The thinker can't escape its own thought. It is impossible. And yet we spend most of our lives trying to do just that.
Two people arguing with each other each believe that they know what reality is. But there cannot be two different realities. There is only one reality.
There are I's that are trained in the art of combat, and there are I's that are trained in the art of compromise. Each I is seamlessly handed off to another I. "If the blind lead the blind, both shall fall into the ditch."
To be divided is to be identified with one thought after another without knowing it. "If a house be divided against itself, that house cannot stand."
Every house that is divided is in opposition to itself, and anything that opposes itself falls into dissolution and perishes.
You can't have authority over anything that you are identified with. When you are identified, you are divided, and self-command is not possible in a divided state.
You can be in conflict and not know that you are in conflict because that conflicted I is trying to figure out what to do.
Each I can only tell its particular story and speak to you in its own particular voice. The tone of every I is different.
We are not the originators of the I's that appear in our consciousness. The deception is that we think we are each I that appears.
You can be carried away by thought to your own destruction. But you don't see it in the moment because you are identified with each thought.
You feed the thoughts that you don't want through your attention and identification. The nature that identifies produces a sense of self and then doesn't want the experience it has produced.

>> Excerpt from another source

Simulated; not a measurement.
{"material": "Bi(0001) on ZnO(11−20) (wurtzite structure)", "family": "metal films on oxides and halides", "design": {"metal": "Bi(0001)", "substrate": "ZnO(11-20)"}, "interface": "Bi(0001) on ZnO(11−20) (wurtzite structure)", "metal_structure": "α-arsenic", "model": "A clean film on a clean face, at 0 K. It is strained to a common cell with at least six of its atoms to a layer, and never to a smaller one or a multiple of that, even where the two lattices match, so it usually meets the face at many different sites. The work of adhesion is the work to part them, or twice the metal's surface energy if that is less. The contact angle follows from it by the Young–Dupré equation.", "method": "r²SCAN+rVV10 with PAW at 450 eV, in the DFT code. The learned potential PET-MAD searched for the face's reconstruction and the film's placing, and DFT relaxed the lowest that it found, with the ceramic's lower half held and the film's outer layers rigid. There is no dipole correction. Each material's crystal and surface energy, and an insulator's band edges, were calculated once beforehand, and aren't among this design's timed runs.", "check_against_measurements": {"summary": "The work of adhesion was compared with published wetting, mostly read at second hand (Harding 1970, Ogino 1973, Li 1992, Gladkikh 2015, and others). Nearly all is of liquid drops, whose works were divided by 0.78, the median ratio of the liquids' measured tensions to the calculated surface energies. On 46 pairs, changes were 0.73 J/m² off, against 0.84 for predicting none, but changes of substrate alone were no better than predicting none, and Fe, Co and Ni on silica came out about 1 J/m² too low. So the least change is supported only for a change of metal. A single contact angle, fitted to all pairs, does better, at 0.60. Pairs that reacted in the laboratory were left out, though some are allowed here, such as Ti on MgO. The angle was not scored, and the height and the barrier are unchecked. Three pairs that were found later, on Y₂O₃ and BaTiO₃, were missed by 0.4 to 0.6 J/m², and leave those figures nearly as they are. Only 16 of the listed crystals were compared, so the rest are unchecked, as are films of Sb, Bi and compounds.", "properties": {"work of adhesion": {"bar": "missed, with an error in a change of 0.73 J/m² where at most 0.45 was allowed, and 73% of signs right where 80% were needed", "least_change_taken_as_resolved": "0.8 J/m²"}}, "failed": {"a work of adhesion's change between two substrates": "an error in a change of 0.68 J/m², against a bar of 0.45 and 0.60 for predicting no change"}}, "known_limit": "The work to part is the strained film's, while the metal's surface energy is the unstrained one. The contact angle, the cap on the work of adhesion and any interface energy therefore mix the two, and may be biased where the strain changes the film's area by over 5%, as it does in this cell. The size of that bias wasn't calculated.", "warnings": ["A barrier below about 1 eV may be no barrier at all, since r²SCAN's Fermi level stops near its own conduction edge, which lies up to 0.8 eV below HSE06's.", "There is no spin–orbit coupling, which weakens the bonds of metallic bismuth, and lowers the conduction edge of a compound of lead or bismuth."], "work_of_adhesion_J_per_m2": 0.57, "work_to_part_J_per_m2": 0.57, "work_to_part_before_sides_relax_J_per_m2": 0.63, "work_to_part_by_PET_MAD_J_per_m2": 0.32, "given_back_as_sides_relax_J_per_m2": {"film": 0.02, "ceramic": 0.04}, "contact_angle_degrees": 34, "metal_surface_energy_J_per_m2": 0.31, "ceramic_surface_energy_mean_of_both_faces_J_per_m2": 1.36, "first_layer_above_highest_ceramic_atom_angstrom": 2.39, "first_layer_to_nearest_ceramic_atom": {"Bi–Zn": {"least_angstrom": 2.84, "mean_angstrom": 2.99, "film_atoms": 7, "film_atoms_near_the_least": 6, "near_means_within_angstrom": 0.35}, "Bi–O": {"least_angstrom": 2.87, "mean_angstrom": 3.13, "film_atoms": 7, "film_atoms_near_the_least": 4, "near_means_within_angstrom": 0.35}}, "in_the_top_angstrom_of_a_cell_of_the_bare_face": "2 O and 2 Zn", "area_angstrom2": 116.1, "film_principal_strains": [0.0032, -0.0659], "angle_as_laid_between_film_shortest_in_plane_bond_and_face_shortest_repeat_degrees": 10.2, "k_mesh": [3, 3, 1], "electron_barrier_with_HSE06_edges_eV": 0.2, "ceramic_HSE06_gap_on_its_mesh_eV": 2.56, "barrier_range_over_the_middle_atoms_eV": 0.14, "barrier_definition": "The bulk's HSE06 conduction edge, lined up on the electrostatic potential at the slab's middle atoms, less the slab's r²SCAN+rVV10 Fermi level. The range is the span of those atoms' line-ups. That span is between single sites of a thin, relaxed slab, and isn't the mean's error. In 173 test designs the innermost atoms alone moved the mean by at most about 0.25 eV.", "bulk_HSE06_and_r2SCAN_edges_seconds_on_16_CPUs": 14, "crystals": ["Bi is indexed in R-3m, with a = 4.521 Å, c = 12.034 Å, as DFT relaxed it. It started from the Crystallography Open Database's entry 9009658, which PET-MAD relaxed first."], "structure_relaxed_by_PET_MAD": {"cell_angstrom": [[-11.172, 0.0, 0.0], [5.586, -10.391, 0.0], [0.0, 0.0, 31.767]], "elements": ["Zn", "Zn", "Zn", "Zn", "Zn", "Zn", "Zn", "Zn", "O", "O", "O", "O", "O", "O", "O", "O", "Zn", "Zn", "Zn", "Zn", "Zn", "Zn", "Zn", "Zn", "O", "O", "O", "O", "O", "O", "O", "O", "Zn", "Zn", "Zn", "Zn", "Zn", "Zn", "Zn", "Zn", "O", "O", "O", "O", "O", "O", "O", "O", "Zn", "Zn", "Zn", "Zn", "O", "O", "O", "O", "Zn", "Zn", "Zn", "Zn", "O", "O", "O", "O", "Zn", "Zn", "Zn", "Zn", "O", "O", "O", "O", "Zn", "Zn", "Zn", "Zn", "O", "O", "O", "O", "Zn", "Zn", "Zn", "Zn", "Zn", "Zn", "Zn", "Zn", "O", "O", "O", "O", "O", "O", "O", "O", "Bi", "Bi", "Bi", "Bi", "Bi", "Bi", "Bi", "Bi", "Bi", "Bi", "Bi", "Bi", "Bi", "Bi", "Bi", "Bi", "Bi", "Bi", "Bi", "Bi", "Bi", "Bi", "Bi", "Bi", "Bi", "Bi", "Bi", "Bi", "Bi", "Bi", "Bi", "Bi", "Bi", "Bi", "Bi", "Bi", "Bi", "Bi", "Bi", "Bi", "Bi", "Bi"], "positions_angstrom": [[-3.511, -0.114, 5.737], [-9.097, -0.114, 5.737], [2.075, -5.309, 5.737], [-3.511, -5.309, 5.737], [-2.074, -2.711, 5.732], [-7.66, -2.711, 5.732], [3.512, -7.906, 5.732], [-2.074, -7.906, 5.732], [-3.763, -1.941, 5.5], [-9.349, -1.941, 5.5], [1.823, -7.137, 5.5], [-3.763, -7.137, 5.5], [-1.825, -4.538, 5.5], [-7.411, -4.538, 5.5], [3.762, -9.733, 5.5], [-1.825, -9.733, 5.5], [4.679, -10.369, 7.08], [-0.907, -10.369, 7.08], [-6.493, -5.173, 7.08], [-0.907, -5.173, 7.08], [-4.68, -2.575, 7.082], [0.906, -2.575, 7.082], [0.906, -7.77, 7.082], [-4.68, -7.77, 7.082], [-0.948, -1.95, 7.118], [-6.534, -1.95, 7.118], [-6.534, -7.146, 7.118], [-0.948, -7.146, 7.118], [-4.639, -4.547, 7.119], [0.947, -4.547, 7.119], [0.947, -9.743, 7.119], [-4.639, -9.743, 7.119], [-3.724, -0.002, 8.748], [-9.31, -0.002, 8.748], [1.862, -5.197, 8.748], [-3.724, -5.197, 8.748], [-1.862, -2.6, 8.748], [-7.448, -2.6, 8.748], [3.724, -7.795, 8.748], [-1.862, -7.795, 8.748], [-3.724, -1.973, 8.748], [-9.31, -1.973, 8.748], [1.862, -7.169, 8.748], [-3.724, -7.169, 8.748], [-1.862, -4.571, 8.748], [-7.448, -4.571, 8.748], [3.724, -9.767, 8.748], [-1.862, -9.767, 8.748], [-0.937, -0.006, 10.353], [-6.495, -0.011, 10.317], [-6.51, -5.212, 10.335], [-0.918, -5.194, 10.34], [-0.949, -1.985, 10.389], [-6.519, -1.987, 10.378], [-6.538, -7.19, 10.389], [-0.931, -7.172, 10.375], [-4.644, -2.598, 10.353], [0.914, -2.614, 10.336], [0.936, -7.798, 10.352], [-4.666, -7.8, 10.336], [-4.646, -4.575, 10.376], [0.953, -4.589, 10.385], [0.954, -9.778, 10.39], [-4.656, -9.775, 10.365], [1.884, -10.374, 12.044], [-3.711, -10.426, 11.979], [1.879, -5.215, 12.029], [-3.695, -5.189, 12.005], [-3.728, -1.961, 12.011], [-9.323, -2.004, 11.977], [1.845, -7.193, 12.015], [-3.732, -7.162, 11.976], [-1.864, -2.587, 12.046], [-7.472, -2.631, 11.996], [3.707, -7.819, 12.038], [-1.873, -7.774, 12.004], [-1.843, -4.563, 11.983], [-7.425, -4.6, 11.998], [3.754, -9.798, 12.03], [-1.87, -9.742, 11.936], [-0.775, -0.133, 13.494], [-6.37, -0.11, 13.305], [-6.318, -5.346, 13.388], [-0.807, -5.268, 13.455], [-4.849, -2.693, 13.411], [0.852, -2.719, 13.477], [0.773, -7.848, 13.498], [-4.793, -7.968, 13.378], [-0.919, -2.019, 13.665], [-6.582, -1.952, 13.594], [-6.499, -7.205, 13.612], [-1.01, -7.147, 13.65], [-4.601, -4.54, 13.598], [0.959, -4.605, 13.627], [0.914, -9.733, 13.619], [-4.589, -9.818, 13.588], [-4.066, -17.054, 16.066], [-6.609, -9.666, 16.255], [-7.408, -14.106, 15.884], [-13.737, -8.176, 15.8], [-10.471, -11.252, 16.099], [-11.401, -15.659, 16.309], [-3.346, -12.583, 16.06], [-4.993, -14.601, 17.603], [-1.804, -17.66, 17.939], [-8.069, -11.8, 17.801], [-8.774, -16.204, 17.644], [-11.337, -8.69, 17.551], [-12.128, -13.138, 17.818], [-4.034, -10.13, 17.687], [-2.283, -15.381, 20.643], [-4.677, -7.958, 20.643], [-5.475, -12.412, 20.643], [-6.273, -16.865, 20.643], [-8.667, -9.443, 20.643], [-9.465, -13.896, 20.643], [-12.657, -10.927, 20.643], [-3.879, -17.36, 22.255], [-6.273, -9.938, 22.255], [-7.071, -14.391, 22.255], [-13.455, -8.453, 22.255], [-10.263, -11.422, 22.255], [-11.061, -15.876, 22.255], [-3.081, -12.907, 22.255], [-4.677, -14.886, 24.654], [-1.485, -17.855, 24.654], [-7.869, -11.917, 24.654], [-8.667, -16.37, 24.654], [-11.061, -8.948, 24.654], [-11.859, -13.401, 24.654], [-3.879, -10.433, 24.654], [-2.283, -15.381, 26.267], [-4.677, -7.958, 26.267], [-5.475, -12.412, 26.267], [-6.273, -16.865, 26.267], [-8.667, -9.443, 26.267], [-9.465, -13.896, 26.267], [-12.657, -10.927, 26.267]]}, "structure_relaxed_by_DFT": {"cell_angstrom": [[-11.172, 0.0, 0.0], [5.586, -10.391, 0.0], [0.0, 0.0, 31.767]], "elements": ["Zn", "Zn", "Zn", "Zn", "Zn", "Zn", "Zn", "Zn", "O", "O", "O", "O", "O", "O", "O", "O", "Zn", "Zn", "Zn", "Zn", "Zn", "Zn", "Zn", "Zn", "O", "O", "O", "O", "O", "O", "O", "O", "Zn", "Zn", "Zn", "Zn", "Zn", "Zn", "Zn", "Zn", "O", "O", "O", "O", "O", "O", "O", "O", "Zn", "Zn", "Zn", "Zn", "O", "O", "O", "O", "Zn", "Zn", "Zn", "Zn", "O", "O", "O", "O", "Zn", "Zn", "Zn", "Zn", "O", "O", "O", "O", "Zn", "Zn", "Zn", "Zn", "O", "O", "O", "O", "Zn", "Zn", "Zn", "Zn", "Zn", "Zn", "Zn", "Zn", "O", "O", "O", "O", "O", "O", "O", "O", "Bi", "Bi", "Bi", "Bi", "Bi", "Bi", "Bi", "Bi", "Bi", "Bi", "Bi", "Bi", "Bi", "Bi", "Bi", "Bi", "Bi", "Bi", "Bi", "Bi", "Bi", "Bi", "Bi", "Bi", "Bi", "Bi", "Bi", "Bi", "Bi", "Bi", "Bi", "Bi", "Bi", "Bi", "Bi", "Bi", "Bi", "Bi", "Bi", "Bi", "Bi", "Bi"], "positions_angstrom": [[-3.511, -0.114, 5.737], [-9.097, -0.114, 5.737], [2.075, -5.309, 5.737], [-3.511, -5.309, 5.737], [-2.074, -2.711, 5.732], [-7.66, -2.711, 5.732], [3.512, -7.906, 5.732], [-2.074, -7.906, 5.732], [-3.763, -1.941, 5.5], [-9.349, -1.941, 5.5], [1.823, -7.137, 5.5], [-3.763, -7.137, 5.5], [-1.825, -4.538, 5.5], [-7.411, -4.538, 5.5], [3.762, -9.733, 5.5], [-1.825, -9.733, 5.5], [4.679, -10.369, 7.08], [-0.907, -10.369, 7.08], [-6.493, -5.173, 7.08], [-0.907, -5.173, 7.08], [-4.68, -2.575, 7.082], [0.906, -2.575, 7.082], [0.906, -7.77, 7.082], [-4.68, -7.77, 7.082], [-0.948, -1.95, 7.118], [-6.534, -1.95, 7.118], [-6.534, -7.146, 7.118], [-0.948, -7.146, 7.118], [-4.639, -4.547, 7.119], [0.947, -4.547, 7.119], [0.947, -9.743, 7.119], [-4.639, -9.743, 7.119], [-3.724, -0.002, 8.748], [-9.31, -0.002, 8.748], [1.862, -5.197, 8.748], [-3.724, -5.197, 8.748], [-1.862, -2.6, 8.748], [-7.448, -2.6, 8.748], [3.724, -7.795, 8.748], [-1.862, -7.795, 8.748], [-3.724, -1.973, 8.748], [-9.31, -1.973, 8.748], [1.862, -7.169, 8.748], [-3.724, -7.169, 8.748], [-1.862, -4.571, 8.748], [-7.448, -4.571, 8.748], [3.724, -9.767, 8.748], [-1.862, -9.767, 8.748], [-0.931, -0.006, 10.352], [-6.495, -0.006, 10.324], [-6.503, -5.204, 10.336], [-0.917, -5.193, 10.343], [-0.952, -1.979, 10.372], [-6.518, -1.976, 10.362], [-6.533, -7.176, 10.369], [-0.932, -7.166, 10.358], [-4.646, -2.592, 10.36], [0.908, -2.611, 10.336], [0.928, -7.801, 10.347], [-4.666, -7.792, 10.341], [-4.644, -4.566, 10.362], [0.948, -4.58, 10.36], [0.952, -9.774, 10.371], [-4.657, -9.763, 10.348], [1.888, -10.366, 12.031], [-3.705, -10.408, 11.968], [1.886, -5.204, 12.001], [-3.695, -5.159, 12.01], [-3.734, -1.949, 12.002], [-9.324, -1.98, 11.948], [1.854, -7.176, 11.975], [-3.734, -7.132, 11.962], [-1.869, -2.58, 12.039], [-7.474, -2.602, 11.992], [3.708, -7.806, 12.023], [-1.877, -7.75, 11.997], [-1.839, -4.553, 11.964], [-7.426, -4.57, 11.973], [3.754, -9.78, 12.002], [-1.869, -9.72, 11.919], [-0.777, -0.104, 13.477], [-6.398, -0.056, 13.338], [-6.34, -5.295, 13.39], [-0.807, -5.242, 13.461], [-4.832, -2.631, 13.458], [0.855, -2.692, 13.464], [0.805, -7.82, 13.483], [-4.794, -7.927, 13.374], [-0.911, -1.988, 13.625], [-6.594, -1.911, 13.579], [-6.503, -7.165, 13.58], [-0.984, -7.126, 13.613], [-4.613, -4.493, 13.581], [0.965, -4.581, 13.573], [0.911, -9.709, 13.579], [-4.588, -9.779, 13.559], [-4.019, -17.151, 16.028], [-6.583, -9.773, 16.215], [-7.396, -14.222, 15.865], [-13.68, -8.356, 15.716], [-10.405, -11.339, 16.064], [-11.352, -15.761, 16.249], [-3.25, -12.727, 15.96], [-4.935, -14.694, 17.562], [-1.748, -17.756, 17.887], [-8.024, -11.908, 17.779], [-8.731, -16.364, 17.572], [-11.296, -8.794, 17.54], [-12.062, -13.237, 17.778], [-3.982, -10.278, 17.61], [-2.388, -15.407, 20.322], [-4.782, -7.985, 20.322], [-5.58, -12.438, 20.322], [-6.378, -16.892, 20.322], [-8.772, -9.47, 20.322], [-9.57, -13.923, 20.322], [-12.762, -10.954, 20.322], [-3.984, -17.386, 21.935], [-6.378, -9.964, 21.935], [-7.176, -14.418, 21.935], [-13.56, -8.48, 21.935], [-10.368, -11.449, 21.935], [-11.166, -15.902, 21.935], [-3.186, -12.933, 21.935], [-4.782, -14.912, 24.333], [-1.59, -17.881, 24.333], [-7.974, -11.944, 24.333], [-8.772, -16.397, 24.333], [-11.166, -8.975, 24.333], [-11.964, -13.428, 24.333], [-3.984, -10.459, 24.333], [-2.388, -15.407, 25.946], [-4.782, -7.985, 25.946], [-5.58, -12.438, 25.946], [-6.378, -16.892, 25.946], [-8.772, -9.47, 25.946], [-9.57, -13.923, 25.946], [-12.762, -10.954, 25.946]]}, "run_times": ["search of a film's placings with PET-MAD (138 atoms): 181 s on 16 vCPUs (AMD EPYC).", "r²SCAN+rVV10 relaxation of a slab, 5 runs (42 to 138 atoms): 69 to 596 s each on 16 vCPUs (AMD EPYC).", "r²SCAN+rVV10 levels of a slab (138 atoms): 166 s on 16 vCPUs (AMD EPYC)."]}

Key Question: Can the "thinker" fix the thought that it is troubled by?
Thought blames conditions for the unwanted experience. But the unwanted experience is the content of the thought, not the condition.
Is the solution to resist or to try to fix each I that appears? No, the solution is to see each I for what it is.
Like a giant stinging insect, each "Fly-By I" carries its own venom. If we knew that each I carried a poison, would we grab onto them? And yet we do grab onto these Fly-By I's every time we identify.
Learn to watch the Fly-By I's. This legion of I's belongs to single unconscious nature that we are not conscious of. There is freedom in letting the I's fly by.